Generating power from water droplets in the atmosphere may just become one of the most striking and promising discoveries of the year. In a study funded by the U.S. Department of Energy, the MIT researcher Nenad Milijkovic and team demonstrate that electric charge is detected as water droplets attached to superhydrophobic surfaces bounce away.
This discovery was made after a number of experiments with charged electrodes. The team discovered that when the droplets condense onto the positively charged surface, given that there are at least two droplets that can coalesce, these do a spontaneous jump, releasing energy. The team also performed the experiment with a negatively charged surface, noticing that the droplets are attracted to it, meaning that the release of energy occurs due to a net positive electrical charge formed during the jump.
The authors explain that the effect is due to a naturally formed electric double layer on the surface of the droplets. During the coalesce of two or more droplets, the charge separates, leaving some of it on the droplet, and the remaining charge on the surface.

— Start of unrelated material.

"agreement": "The functionals agree on the sign at 300 °C, where they differ by up to 0.80 eV, or 25% of its mean size."}}, "decomposition_in_the_gas": {"method": "Single points in Gaussian bases in our DFT code, on PBE0-D3(BJ) structures, for the single steps that a search with the learned potential OrbMol-v2 found likeliest. Saddles have transition-state theory's rates, and bonds that break without one a ceiling, from rejoining at every collision. The rates are for 10 Pa of the vapour in 100 Pa of N2, and are forward ones alone, so less is lost where the products rejoin. Surfaces, chains and routes of several steps aren't counted, and can be far faster. Against 5 measured rates of silanes' and aluminium alkyls' eliminations at high pressure, the rates were off by a mean factor of 18.1 in ωB97M-V, 19.8 in PBE0-D3(BJ) and 86.0 in r²SCAN-D4. As free-energy barriers, in ωB97M-V, 8 differences between them of over 0.2 eV (0.68 on average) were 29% off, and 100% had the right sign. So ωB97M-V missed our pass mark (tenfold, with differences under 50% off and 85% right in sign). No transition metal's rate was checked, nor the slowing at low pressure. These rates aren't in the simulation.", "NiCp(NO)": {"fastest_at_400_°C": "NiCp(NO) → NiCp + NO", "log10 of a ceiling on the calculated channels' forward rate per second at 200, 300 and 400 °C": {"ωB97M-V": [-5.5, -1.3, 1.3], "PBE0-D3(BJ)": [-10.2, -5.0, -1.4], "r²SCAN-D4": [-22.2, -14.8, -9.7], "ωB97M(2)": [-17.9, -11.3, -6.7]}, "notes_on_the_results": {"doubts": ["CCSD(T)'s energy of NiCp(NO) → NiCp + NO isn't given, as its runs in the two bases took unlike reference determinants, or differ too much to be combined."]}}, "Si3H8": {"fastest_at_400_°C": "Si3H8 → SiH3SiH + SiH4", "log10 of a ceiling on the calculated channels' forward rate per second at 200, 300 and 400 °C": {"ωB97M-V": [-6.4, -2.3, 0.6], "PBE0-D3(BJ)": [-8.8, -4.2, -1.2], "r²SCAN-D4": [-8.9, -4.2, -1.1], "ωB97M(2)": [-6.9, -2.7, 0.2], "CCSD(T)": [-7.0, -2.7, 0.2]}}}}, "simulated_growth": {"about": "Simulated every 25 °C. Growth is the metal's atoms a nm² in the last cycle, and counts from 0.15. It's unlimited, as in chemical vapour deposition, if it's over 30 or if a dose of the precursor by itself still deposits over a quarter as much after 200 to 1,600 s of it, on the shared steps, which lack any traps that this cycle's add. That deposit may then still be changing, by tenfold or more. What one reactant deposits otherwise is named at about that share, and etching is a net loss of the metal. Such rates assume an endless supply of gas. Self-limited growth needn't be saturated, since the cycle may clear the residues that stop a reactant by itself: in one such cycle, a tenfold dose of Al(CH3)3 gave 2 to 7 times as much Al at 300 to 500 °C. A window is where growth is self-limited, the metal's share of the deposit is within 9 at.% of the film's, the precursor doesn't go on depositing with its residues, and no foreign solid is named. One is named only if it's favoured at the end of every dose (in unlimited growth, of the precursor's), among the elements and the incomplete set of compounds, nearly all binary, that were calculated. The face also has to hold over one atom a nm² of each of its foreign elements, even if only in whole ligands, so a solid may be favoured within a window too. Of several, the one that gains most for each of its atoms is named, though another may be more stable. That test can rest on a trace of adatoms, whose chemical potential is numerically unsure by 0.3 eV or more, and which may be far too few for that solid to grow. All four functionals put every checked deposition from a halide, a carbonyl or RuO4 too far uphill, by about half of its enthalpy's mean size, so a lack of growth, or etching, may be false even where they agree.", "doubt": "As the precursor lands, a ligand already lets go of much of its hold on the metal, so its binding includes that, and its first barriers aren't those of the whole molecule. Whether a search finds such a form is partly chance, and can make similar precursors' binding differ by over 2 eV. The precursor's carbon has no sink in the model's main runs, so any that stays shuts the face, and limits the growth by assumption. A lack of deposition by the precursor alone, or a window's upper end, is therefore no sign that it's stable. In the other limit, if its carbon can also become graphite with no barrier, which may be too easy, the precursor alone first goes on depositing at 475 °C in rev-vdW-DF2. Only bare C atoms and chains become graphite, so any other fragments can jam the face, and delay that by over 100 K. Near or below the simulated amounts of Si*, DFT's layers rebuild the face or react, so their saturation is unsure, and a real face may go on reacting.", "rev-vdW-DF2": {"outcomes": {"50 to 100 °C": "self-limited growth, off the film's composition, with solid Si3N4 favoured", "125 to 225 °C": "self-limited growth, off the film's composition, with solid SiC favoured", "250 to 325 °C": "no growth of Ni2Si, with solid SiC favoured", "350 to 450 °C": "no growth of Ni2Si, with solid C favoured", "475 to 650 °C": "self-limited growth, off the film's composition, with solid C favoured"}, "°C": [100, 150, 200, 250, 300, 350, 400], "Ni in a cycle": [1.8, 0.27, 3.4, 0, 0, 0, 0], "Si in a cycle": [3.6, 0.55, 6.8, 0, 0, 0, 0], "Ni from the precursor alone, with no sink for its carbon": [0.013, 0.0089, 0, 0, 0, 0, 0], "Ni from the precursor alone, if its residues can form solids, and its carbon graphite, with no barrier": [0.013, 0.0089, 0, 0, 0, 0, 0.02], "still_changing_in_the_last_cycle": "425 °C", "C left in broken ligands by its first dose": [1.0, 4.1, 8.9, 19, 20, 22, 21]}, "r²SCAN+rVV10": {"outcomes": {"50 to 125 °C": "self-limited growth, off the film's composition, with solid Si3N4 favoured", "150 to 175 °C": "self-limited growth, off the film's composition, with solid SiO2 favoured", "200 to 325 °C": "self-limited growth, off the film's composition, with solid SiC favoured", "350 to 400 °C": "no growth of Ni2Si, with solid SiC favoured", "425 to 450 °C": "no growth of Ni2Si, with solid C favoured", "475 to 650 °C": "self-limited growth, off the film's composition, with solid C favoured"}, "°C": [100, 150, 200, 250, 300, 350, 400], "Ni in a cycle": [1.4, 1.6, 6.7, 6.6, 5.2, 0, 0], "Si in a cycle": [2.8, 3.1, 13, 13, 10, 0, 0], "Ni from the precursor alone, with no sink for its carbon": [0.0093, 0.027, 0, 0, 0, 0, 0], "Ni from the precursor alone, if its residues can form solids, and its carbon graphite, with no barrier": [0.0093, 0.027, 0, 0, 0, 0, 0.01], "still_changing_in_the_last_cycle": "425 °C", "C left in broken ligands by its first dose": [0.27, 1.7, 10, 19, 20, 20, 20]}, "optB88-vdW": {"outcomes": {"50 to 100 °C": "self-limited growth, off the film's composition, with solid Si3N4 favoured", "125 to 150 °C": "no growth of Ni2Si, with solid SiC favoured", "175 °C": "no growth of Ni2Si, with solid SiO2 favoured", "200 to 400 °C": "no growth of Ni2Si, with solid SiC favoured", "425 to 650 °C": "no growth of Ni2Si, with solid C favoured"}, "°C": [100, 150, 200, 250, 300, 350, 400], "Ni in a cycle": [1.6, 0, 0, 0, 0, 0, 0], "Si in a cycle": [3.2, 0, 0, 0, 0, 0, 0], "Ni from the precursor alone, with no sink for its carbon": [0.0053, 0.026, 0, 0, 0, 0, 0], "Ni from the precursor alone, if its residues can form solids, and its carbon graphite, with no barrier": [0.0053, 0.026, 0, 0, 0, 0, 0.017], "still_changing_in_the_last_cycle": "450 to 500 °C", "C left in broken ligands by its first dose": [1.8, 4.5, 6.2, 18, 22, 21, 21]}, "RPBE": {"outcomes": {"50 °C": "no growth of Ni2Si, with solid Si3N4 favoured", "75 to 200 °C": "no growth of Ni2Si, with solid SiC favoured", "225 to 650 °C": "no growth of Ni2Si, with solid C favoured"}, "°C": [100, 150, 200, 250, 300, 350, 400], "Ni in a cycle": [0, 0, 0, 0, 0, 0, 0], "Si in a cycle": [0, 0.0071, 0, 0, 0, 0, 0], "Ni from the precursor alone, with no sink for its carbon": [0, 0, 0, 0, 0, 0, 0], "Ni from the precursor alone, if its residues can form solids, and its carbon graphite, with no barrier": [0, 0, 0, 0, 0, 0.0055, 0], "still_changing_in_the_last_cycle": "75 and 325 to 475 °C", "C left in broken ligands by its first dose": [1.5, 5.2, 7.8, 10, 10, 11, 11], "at_400_°C_where_the_cycles_give_no_growth": {"left_on_each_nm2": {"Si*": 15, "C2*": 2.4, "CHCHC*": 1.9, "cyclo[CCCHCHCH]*": 0.79}, "most_limiting_step": "CHC* + H* → C2H2*, in the dose and purge of Si3H8. Its barrier on the bare face is 0.65 eV. Made ten times faster both ways, it raises the growth a few cycles later from 0.0015 to 0.0028, the most of 2 tried that pile up no residue. Over the last 20 of 200 more cycles the mean growth is 0.0032 with that haste, and 0.00049 without."}}, "rev-vdW-DF2, if every adsorbate crowds every other": {"50 to 500 °C": "no growth of Ni2Si", "525 to 650 °C": "no growth of Ni2Si; the precursor by itself deposits more if its residues can form Ni3C (which is unstable to its elements at 300 °C, and so stands for an impure film)"}}, "one_simulated_cycle": {"about": "Cycle 17 of rev-vdW-DF2's simulation at 150 °C, on each nm². Only the largest amounts are given.", "doses": [{"dose": "NiCp(NO)", "gases_given_off_less_taken_up": {"NiCp(NO)(g)": -0.27, "NO(g)": 0.27, "CpH(g)": 0.12, "H2(g)": 0.059}, "left_after_its_purge": {"Si*": 15, "cyclo[CCCHCHCH]*": 3.3, "O*": 0.15}, "change_in_solids": {"NiSi2(s)": 0.27}}, {"dose": "Si3H8", "gases_given_off_less_taken_up": {"H2(g)": 0.54, "Si3H8(g)": -0.18, "CpH(g)": 0.15}, "left_after_its_purge": {"Si*": 15, "cyclo[CCCHCHCH]*": 3.2, "O*": 0.15}, "change_in_solids": {}}], "atoms_still_piling_up_in_each_cycle": {"C": 0.011, "H": 0.0067}}, "simulated_window_up_to_400_°C": {"rev-vdW-DF2": "none", "r²SCAN+rVV10": "none", "optB88-vdW": "none", "RPBE": "none", "agreement": "No functional has one.", "rev-vdW-DF2, if every adsorbate crowds every other": "none", "self-limited growth, without the window's other conditions": {"rev-vdW-DF2": "50 to 225 °C", "r²SCAN+rVV10": "50 to 325 °C", "optB88-vdW": "50 to 100 °C", "RPBE": "none"}}}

If implemented in electricity-generating power plants, the finding of the research published in Nature Communications earlier this week, might significantly improve the efficiency of existing and future facilities by enhancing the ability of the condensers to attract the droplets. This could be done by integrating an external electric field, the authors claim.
In addition to this, Miljkovic and team believe that they can generate electricity from air. This will be made possible if the condenser surface is kept cool using the water of a natural water body. The authors are currently testing this by fitting paralleled metal plates in the open.